The Peregrine is widely distributed, being found throughout the whole of North America, and in parts of South America, even as far south as the Straits of Magellan, and northwards in Greenland; in Africa, at the Cape of Good Hope; in most countries of Europe, particularly in Russia, along the Uralian chain, Denmark, Norway, Sweden, and Lapland; in Siberia and many parts of Asia; and also in New Holland. The rocky cliffs of this country have hitherto afforded it a comparative degree of protection, but 'protection' seems exploded —explosion in fact sounding the knell of the aristocratic Peregrine.
Strange to say these birds have been known to take up a temporary residence on St. Paul's Cathedral, in London, anything but 'far from the busy hum of men,' preying while there on the pigeons which make it their cote, and a Peregrine has been seen to seize one in Leicester Square.
In Yorkshire, the Peregrine has had eyries at Kilnsea Crag and Arncliffe, in Wharfedale, in Craven, as also near Pickering, and on Black Hambleton; so too in the cliffs of the Isle of Wight, in which even now they have four or five eyries, namely, Fresh-water Cliff, Main Bench, Culver Cliff, Shanklin Chine, Black Gang Chine, and Shale Bay, as well as in those of Devonshire and Cornwall, and it still breeds on Newhaven Cliff, and the high cliffs which form Beechy Head, in Sussex. A pair have been in the habit of building there for the last quarter of a century: three young birds were taken from the nest in 1849, and came into possession of Mr. Thomas Thorncroft, of Brighton, who in his letter to me describes them as very docile and noble: such they are indeed described to be by all who have kept them. Another pair built on Salisbury Cathedral in 1879. The Bass Bock in the Frith of Forth has been another of its breeding places; as also the Bass Rock and the cliff on which Tantallon Castle stands; the precipice of Dumbarton Castle; the Isle of May; the Vale of Moffat, in Dumfriesshire; many of the precipitous rocks of Sutherlandshire; Murray Firth, the coast of Gainrie, and the neighbourhood of Banff and St. Abb's Head; the borders of Selkirkshire, Loch Cor, Loch Ruthven, Knockdolian, in Ayrshire, Caithnesshire, Ailsa, Ballantrae, and Portpatrick, in Scotland; and in Shetland it is the most common of the larger rapacious birds. In the Hebrides it is rare—more frequent in the Orkneys; also in Guernsey and Sark. They used to breed at Orme's Head, Llandudno, and Bhiwleden; so too in the Isle of Man.

## TRY IT
According to the passage on the Peregrine above, what did the birds prey on while living on St. Paul's Cathedral?

## DATA SEGMENT
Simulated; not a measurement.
{"formula": "HgNF", "space_group": "P2_1/c", "property": "band gap", "method": {"name": "HSE06, without phonons or spin–orbit coupling, but for the values that name the coupling", "program": "dft", "known_error": "In our tests on 150 semiconductors to which it gave 1 to 4 eV, HSE06 missed the measured gap by 0.3 eV on average, and was up to about 1 eV too narrow in ionic ones."}, "notes": ["HSE06's band edges were sought on its k-mesh, at points where the ground state's bands lie at or near their edges, and where its own levels pointed to a narrower gap. So a place that symmetry doesn't fix is usually taken from those bands, and is only rough.", "The change that spin–orbit coupling makes to the gap is from HSE06 made self-consistent with it.", "Coordinates of k are in the reciprocal axes of the conventional cell."], "values": {"band_gap_eV": 2.97, "gap_type": "indirect", "valence_top_at": "near k = (0.04, 0.46, 0.03)", "conduction_bottom_at": "Γ", "least_direct_gap_eV": 3.49, "least_direct_gap_at": "zone-boundary point k = (0, 0.5, 0.5)", "band_gap_with_spin_orbit_eV": 2.97, "least_direct_gap_with_spin_orbit_eV": 3.45}, "structure": {"cell": {"a": 6.725, "b": 3.563, "c": 10.895, "beta": 114.21}, "sites": [["Hg", "4e", 0.054, 0.1686, 0.1118], ["N", "4e", 0.4587, -0.0225, 0.5334], ["F", "4e", 0.1794, 0.5787, 0.268]], "relaxed_in": "r²SCAN+rVV10", "starting_structure": "a calculated one from the Alexandria database"}, "ground_state": {"method": "r²SCAN+rVV10", "program": "dft", "energy_above_hull_meV_per_atom": 101, "band_gap_eV": 2.33, "band_gap_with_spin_orbit_eV": 2.32, "magnetic_order": "none"}, "run_times": {"this_property": ["HSE06 single point with band energies, 2 runs (12 atoms): 12 s (18 k-points, bands at 1 k-point) and 18 s (50 k-points, bands at 6 k-points) on 16 vCPUs (Intel Xeon).", "HSE06+SOC single point with band energies (12 atoms, 18 k-points, bands at 1 k-point): 88 s on 16 vCPUs (Intel Xeon).", "Together these used 31 vCPU-minutes."]}}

## COMPLETED TASK
The pigeons that make the cathedral their cote.